When in use this particular 'box of magic' of a uno and ethernet shield inside will live in a pretty hot enviroment so I'm probably going to need to turn on a cooling fan or a peltier cell from time to time to stop it from getting cooked. Hence consistency is more important than absolute accuracy . I want to do this with out sacrificing any of the analog inputs to a separate temperature sensor. Trouble is those other inputs need an external Vref. I read that you cant turn on the internal reference voltage if an external one is connected.
That is true. If you have any voltage wired to the Aref pin and have any of the internal reference voltages selected (Avcc and 1.1vdc for a Uno) then there will be a direct conduction path between that external Aref voltage and the internal voltage, never a good idea. A higher value series resistor on the Aref applied voltage can mitigate against possible damage perhaps per the second warning here: http://arduino.cc/en/Reference/AnalogReference

 I suppose using an external reference 1.2V from a potential divider accross the 5V rail and ground will alter the maths a bit. Any body know if the internal reference is also just a potential divider?
--------
■ **Activity**
Using the text on the Arduino reference voltage, answer these short questions.
1. Which two devices are inside the "box of magic"?
2. Which internal reference voltages are listed for a Uno?
3. Across what would the potential divider giving the external 1.2V reference be placed?

■ **Dataset records**
--------
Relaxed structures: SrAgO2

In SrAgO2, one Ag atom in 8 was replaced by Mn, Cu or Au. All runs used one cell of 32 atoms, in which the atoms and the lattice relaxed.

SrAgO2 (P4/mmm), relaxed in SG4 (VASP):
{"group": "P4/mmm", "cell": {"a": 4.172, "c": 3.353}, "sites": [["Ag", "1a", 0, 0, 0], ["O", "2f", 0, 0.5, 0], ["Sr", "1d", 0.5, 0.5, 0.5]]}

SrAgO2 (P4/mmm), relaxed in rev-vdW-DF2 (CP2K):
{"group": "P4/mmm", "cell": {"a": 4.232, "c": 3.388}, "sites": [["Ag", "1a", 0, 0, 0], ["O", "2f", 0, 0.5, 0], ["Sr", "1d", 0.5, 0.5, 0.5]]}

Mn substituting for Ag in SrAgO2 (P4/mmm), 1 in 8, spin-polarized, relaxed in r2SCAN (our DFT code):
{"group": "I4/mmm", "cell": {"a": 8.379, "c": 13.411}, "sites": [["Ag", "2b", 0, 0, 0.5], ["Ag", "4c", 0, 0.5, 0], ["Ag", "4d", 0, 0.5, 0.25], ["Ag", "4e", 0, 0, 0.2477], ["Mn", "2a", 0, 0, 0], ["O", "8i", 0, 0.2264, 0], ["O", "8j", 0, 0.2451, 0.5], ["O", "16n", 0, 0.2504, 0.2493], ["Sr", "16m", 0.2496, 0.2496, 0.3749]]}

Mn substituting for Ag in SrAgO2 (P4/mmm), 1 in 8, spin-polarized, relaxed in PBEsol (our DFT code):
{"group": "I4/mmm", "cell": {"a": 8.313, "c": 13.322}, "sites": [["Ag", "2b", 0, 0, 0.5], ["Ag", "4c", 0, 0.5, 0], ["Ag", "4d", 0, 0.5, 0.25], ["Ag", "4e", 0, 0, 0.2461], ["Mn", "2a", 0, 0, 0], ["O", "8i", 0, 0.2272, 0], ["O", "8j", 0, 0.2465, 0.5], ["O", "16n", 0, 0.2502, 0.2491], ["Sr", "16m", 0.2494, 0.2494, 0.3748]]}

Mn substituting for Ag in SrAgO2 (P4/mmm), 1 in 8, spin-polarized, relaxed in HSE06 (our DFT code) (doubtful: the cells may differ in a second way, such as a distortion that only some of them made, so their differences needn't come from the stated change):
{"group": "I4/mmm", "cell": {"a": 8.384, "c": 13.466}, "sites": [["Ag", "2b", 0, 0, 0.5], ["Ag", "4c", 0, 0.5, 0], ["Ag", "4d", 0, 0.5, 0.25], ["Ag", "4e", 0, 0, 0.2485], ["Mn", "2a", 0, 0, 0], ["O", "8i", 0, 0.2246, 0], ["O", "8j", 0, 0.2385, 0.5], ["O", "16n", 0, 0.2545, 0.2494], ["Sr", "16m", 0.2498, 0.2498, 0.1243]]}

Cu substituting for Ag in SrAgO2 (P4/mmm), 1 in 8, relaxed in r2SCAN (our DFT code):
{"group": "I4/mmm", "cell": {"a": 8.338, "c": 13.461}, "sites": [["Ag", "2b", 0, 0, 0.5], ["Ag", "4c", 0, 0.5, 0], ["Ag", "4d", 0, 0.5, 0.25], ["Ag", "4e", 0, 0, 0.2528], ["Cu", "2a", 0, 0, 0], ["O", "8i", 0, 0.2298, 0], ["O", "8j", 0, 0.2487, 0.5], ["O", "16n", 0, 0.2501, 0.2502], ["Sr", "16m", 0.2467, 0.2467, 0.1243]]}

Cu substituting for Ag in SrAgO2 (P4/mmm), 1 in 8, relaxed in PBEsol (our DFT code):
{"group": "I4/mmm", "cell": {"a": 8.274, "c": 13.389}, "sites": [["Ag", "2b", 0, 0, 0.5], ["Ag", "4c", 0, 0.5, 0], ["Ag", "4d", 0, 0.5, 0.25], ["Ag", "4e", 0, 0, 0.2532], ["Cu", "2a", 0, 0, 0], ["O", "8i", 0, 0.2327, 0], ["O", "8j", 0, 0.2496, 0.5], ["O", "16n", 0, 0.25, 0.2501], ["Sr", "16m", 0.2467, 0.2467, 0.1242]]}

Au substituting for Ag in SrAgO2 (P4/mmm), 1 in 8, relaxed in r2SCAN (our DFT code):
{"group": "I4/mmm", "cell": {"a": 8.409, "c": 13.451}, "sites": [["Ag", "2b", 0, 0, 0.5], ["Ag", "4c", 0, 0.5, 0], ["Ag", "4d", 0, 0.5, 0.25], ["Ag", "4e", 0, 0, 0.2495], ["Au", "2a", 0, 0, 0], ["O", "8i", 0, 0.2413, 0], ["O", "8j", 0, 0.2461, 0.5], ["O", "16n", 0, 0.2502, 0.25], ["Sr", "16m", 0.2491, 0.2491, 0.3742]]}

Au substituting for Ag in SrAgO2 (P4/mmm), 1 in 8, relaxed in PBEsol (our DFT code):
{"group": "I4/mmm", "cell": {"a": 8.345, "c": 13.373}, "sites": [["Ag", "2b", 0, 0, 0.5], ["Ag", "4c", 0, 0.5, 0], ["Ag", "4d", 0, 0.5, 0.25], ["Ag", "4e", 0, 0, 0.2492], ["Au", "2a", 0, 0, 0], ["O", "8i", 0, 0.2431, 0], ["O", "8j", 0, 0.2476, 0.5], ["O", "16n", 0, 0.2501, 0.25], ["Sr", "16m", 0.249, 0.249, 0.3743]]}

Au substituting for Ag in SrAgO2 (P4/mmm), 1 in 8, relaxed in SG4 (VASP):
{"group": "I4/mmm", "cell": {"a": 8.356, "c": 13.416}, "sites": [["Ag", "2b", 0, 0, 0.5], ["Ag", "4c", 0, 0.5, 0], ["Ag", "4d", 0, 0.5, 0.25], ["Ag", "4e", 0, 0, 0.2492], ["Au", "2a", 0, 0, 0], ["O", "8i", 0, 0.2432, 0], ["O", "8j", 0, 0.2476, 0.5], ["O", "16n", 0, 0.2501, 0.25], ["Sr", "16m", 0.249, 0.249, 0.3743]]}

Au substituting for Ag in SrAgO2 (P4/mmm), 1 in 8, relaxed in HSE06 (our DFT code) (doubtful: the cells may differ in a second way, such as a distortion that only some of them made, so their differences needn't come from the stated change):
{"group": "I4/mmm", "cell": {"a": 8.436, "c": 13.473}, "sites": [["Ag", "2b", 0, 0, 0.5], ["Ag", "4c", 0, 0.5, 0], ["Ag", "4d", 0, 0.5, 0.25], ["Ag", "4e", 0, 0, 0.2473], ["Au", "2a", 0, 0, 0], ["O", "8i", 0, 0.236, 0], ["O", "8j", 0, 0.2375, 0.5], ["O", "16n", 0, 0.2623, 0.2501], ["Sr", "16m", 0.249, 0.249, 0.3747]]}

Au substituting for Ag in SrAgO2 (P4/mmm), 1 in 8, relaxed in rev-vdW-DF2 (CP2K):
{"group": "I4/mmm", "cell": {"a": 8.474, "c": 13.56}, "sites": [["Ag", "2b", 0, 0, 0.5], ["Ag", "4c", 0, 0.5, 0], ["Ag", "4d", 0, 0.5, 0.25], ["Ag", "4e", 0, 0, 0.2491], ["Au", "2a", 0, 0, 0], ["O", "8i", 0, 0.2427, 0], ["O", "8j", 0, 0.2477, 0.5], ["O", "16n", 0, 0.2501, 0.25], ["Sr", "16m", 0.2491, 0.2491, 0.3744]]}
--------
■ **Answer to this task**
1. A uno and an ethernet shield.
2. Avcc and 1.1vdc.
3. Across the 5V rail and ground.